Her debut album with her sister, entitled Kate and Anna McGarrigle, was released in 1976. It set the template for every album they recorded: folk music influenced by pop and country, filtered through their French-Canadian Quebec upbringing. The stark, often staggering beauty of their harmonies could not hide the fact that Kate and Anna were always playful misanthropes, capable of sarcasm, bitterness, and a detachment that allowed Kate, in a song on their second album, Dancer With Bruised Knees (1977), to gaze down upon her infant son and sing, "Some of them make it, some of them don't."
This is one of my favorite McGarrigles performances, Kate singing her "I Eat Dinner":
Kate -- sitting behind her piano, exchanging unknowable glances with her sister as they sang -- made music unafraid that its often soft tone would be mistaken for passivity. This sister-team recorded songs with such astringent precision, it's no wonder it took other performers, with more lush voices and arrangements, to make hits of the McGarrigles' songs (Linda Ronstadt, "Heart Like A Wheel"; Maria Muldaur, "Work Song").
Kate took long periods off from recording to raise the family she had with the great singer-songwriter Loudon Wainwright III. They divorced 1976, and Loudon wrote some memorable songs about their relationship, including "Red Guitar," in which he recounts destroying a cherished guitar in a drunken rage. The song peaks with the line, "Kate, she said, 'You are a fool, you've done a foolish thing.'" Wainwright recorded Kate's "Come A Long Way" as a rueful salute to their marriage; when Kate and Anna got around to recording it four years later, the song was transformed into a testament of self-reliance.
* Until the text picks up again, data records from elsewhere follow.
| V8 | -0.009 0.056 -0.001 | 0.006 0.008 0.003 | -0.022 0.010 -0.001 | -0.167 -0.032 -0.168 | 0.031 0.201 -0.059 |
| V9 | -0.012 0.050 -0.032 | 0.016 0.007 0.008 | -0.020 0.006 -0.007 | 0.145 0.067 0.138 | 0.041 -0.158 0.108 |
| V10 | 0.002 0.054 -0.008 | 0.034 0.003 -0.008 | -0.042 -0.003 0.013 | 0.167 0.097 0.152 | -0.019 0.199 -0.109 |
| V11 | -0.005 0.039 -0.019 | 0.020 0.023 0.006 | -0.024 -0.015 0.003 | -0.167 -0.041 -0.177 | -0.021 -0.204 0.063 |
| V12 | -0.002 0.039 0.009 | 0.033 -0.015 -0.005 | -0.035 -0.022 0.017 | -0.131 -0.056 -0.157 | 0.042 0.199 -0.025 |
| K1 | 0.003 0.028 -0.003 | 0.046 -0.028 0.006 | -0.012 0.003 -0.019 | -0.001 0.002 0.001 | -0.002 0.017 -0.006 |
| K2 | 0.012 0.023 -0.011 | 0.077 0.001 -0.031 | -0.002 -0.011 -0.016 | -0.001 -0.001 -0.001 | 0.001 -0.018 0.007 |
| K3 | -0.006 0.024 0.009 | 0.031 0.026 0.018 | -0.021 -0.045 -0.020 | -0.002 -0.001 -0.002 | 0.000 -0.017 0.005 |
| K4 | -0.024 0.048 -0.029 | 0.009 -0.005 0.012 | -0.034 0.009 -0.016 | 0.002 0.001 0.001 | 0.002 -0.016 0.008 |

The lowest mode of ordering F1-1996 (P1), at 22 cm⁻¹ (A). Its kinetic energy and motion: Tl 89%. The arrows give the atoms' displacements, much enlarged and seen along two edges of the cell. Those under 15% of the largest are left out.

The highest mode of ordering F1-1996 (P1), at 324 cm⁻¹ (A). Its kinetic energy and motion: V 50%, Cl 50%; stretches V–Cl. The arrows give the atoms' displacements, much enlarged and seen along two edges of the cell. Those under 15% of the largest are left out.

#### Convergence and error bars

To test the settings, a mode was frozen in, by 0.03 Å for the atom that moves most, in both senses. The table has its normal coordinate Q in Å √amu, and the returned forces projected on it, in eV/(Å √amu). The frequency is 521.47 times the root of (F₋ − F₊)/2Q.

| Mode | k-mesh | Cutoff (eV) | Q | F₊ | F₋ | cm⁻¹ |
| --- | --- | --- | --- | --- | --- | --- |
| 32 cm⁻¹ (A) | 3×2×2 | 500 | 0.80511 | -0.003093 | 0.003090 | 32.31 |
| 32 cm⁻¹ (A) | 4×3×3 | 500 | 0.80511 | -0.003093 | 0.003090 | 32.31 |
| 32 cm⁻¹ (A) | 3×2×2 | 650 | 0.80511 | -0.003086 | 0.003085 | 32.28 |
| 324 cm⁻¹ (A) | 3×2×2 | 500 | 0.93875 | -0.363381 | 0.363714 | 324.52 |
| 324 cm⁻¹ (A) | 4×3×3 | 500 | 0.93875 | -0.363381 | 0.363715 | 324.52 |
| 324 cm⁻¹ (A) | 3×2×2 | 650 | 0.93875 | -0.363504 | 0.363831 | 324.57 |

So the mode at 32 cm⁻¹ (A) moves by 0.00 for the finer mesh, 0.03 for the higher cutoff, 0.02 for freezing the mode in place of single atoms and 0.03 for the noise in the force constants, which add in quadrature to ±0.1 cm⁻¹.

So the mode at 324 cm⁻¹ (A) moves by 0.00 for the finer mesh, 0.05 for the higher cutoff, 0.06 for freezing the mode in place of single atoms and 0.03 for the noise in the force constants, which add in quadrature to ±0.1 cm⁻¹.

The error bars are numerical, and rounded up. They leave out the functional's own error, which is usually the larger, and all effects of temperature.

#### Against the learned potential

The search kept no frequencies for this cell, so they can't be compared.

### Ordering F1-975 (P1)

#### The relaxed cell

A calculation with spin can converge on a state that isn't the lowest. With a U, here 3.74 eV on V, several fillings of a partly filled shell can each be self-consistent too. So a single point in r²SCAN+rVV10+U came before the relaxation, on a coarse k-mesh and with scf.lower_state_search set to standard. At that setting our DFT code can try other magnetic orders of the same cell and keep a lower one. It doesn't always try any, and no setting proves that a state is the lowest.

That run ended at an energy of -139168.0726 eV, with a net moment of 0.00 μB in its cell. The relaxed cell has a net moment of 0.00 μB, with opposed moments (6 V up, 6 V down).

Frequencies are curvatures of the energy at its minimum, and a low one moves a lot with a small error in the structure. So the cell and the atoms were relaxed again with the settings that give the forces: r²SCAN+rVV10 with a Hubbard U of 3.74 eV on V in our DFT code, with projector-augmented waves up to 500 eV and a mesh of 3×2×2 k-points through Γ. All the runs here are without spin–orbit coupling. Our DFT code's steps follow, between which the energy can also shift slightly as the basis follows the cell. The aim was forces under 0.004 eV/Å and stresses under 0.01 GPa.

| Step | Energy above the lowest (meV/atom) | Largest force component (eV/Å) | Pressure (GPa) |
| --- | --- | --- | --- |
| 1 | 5.593 | 0.3772 | 1.531 |
| 2 | 0.431 | 0.0702 | 0.067 |
| 3 | 0.041 | 0.0067 | 0.057 |
| 4 | 0.001 | 0.0024 | -0.002 |
| 5 | 0.000 | 0.0011 | 0.000 |

The volume went from 24.934 to 25.548 Å³ per atom. The total energy at rest is -2319.4734 eV per atom, which compares only with runs of the same build and settings and the same U. The space group is P1 and the point group 1. The gap on this mesh is 4.70 eV. The primitive cell that it returned, averaged over that symmetry, has these vectors, as rows in Å. They fix the Cartesian axes x, y and z of every tensor below:

```
 9.3461  -0.0125  -0.0223
 4.2742  12.6895  -0.0100
 3.1744   5.2134  12.9119
```

| Atom | Fractional coordinates in the primitive cell | Moment (μB) |
| --- | --- | --- |
| Cl1 | 0.32943 0.66560 0.83657 | 0.00 |
| Cl2 | 0.77784 0.83788 0.77497 | 0.00 |
| Cl3 | 0.33602 0.33618 0.83035 | 0.00 |
| Cl4 | 0.00321 0.66641 0.00072 | 0.00 |
| Cl5 | 0.02460 0.58401 0.77877 | 0.00 |
| Cl6 | 0.63818 0.41988 0.88668 | 0.00 |
| Cl7 | 0.07823 0.91897 0.83226 | 0.00 |
| Cl8 | 0.10410 0.83853 0.61193 | 0.00 |
| Cl9 | 0.88723 0.16835 0.89058 | 0.00 |
| Cl10 | 0.58890 0.08188 0.83700 | 0.00 |
| Cl11 | 0.56017 0.16632 0.05534 | 0.00 |
| Cl12 | 0.66476 0.33353 0.66654 | 0.00 |
| Cl13 | 0.99896 0.66725 0.50351 | 0.00 |
| Cl14 | 0.44735 0.83893 0.43962 | 0.00 |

I fear I've made Kate McGarrigle sound grave and severe, living a stoic life in cold Canada. In fact, she had a wicked sense of humor and a great playfulness about her. Once when I interviewed her, she reminded me that I'd once described Kate and Anna in print as "the Bronte sisters with mittens." "We laughed and laughed" when they read that, she said.
Firm, funny, realistic, and independent, Kate McGarrigle was certainly a wonderful musician, and she seemed like a wonderful person.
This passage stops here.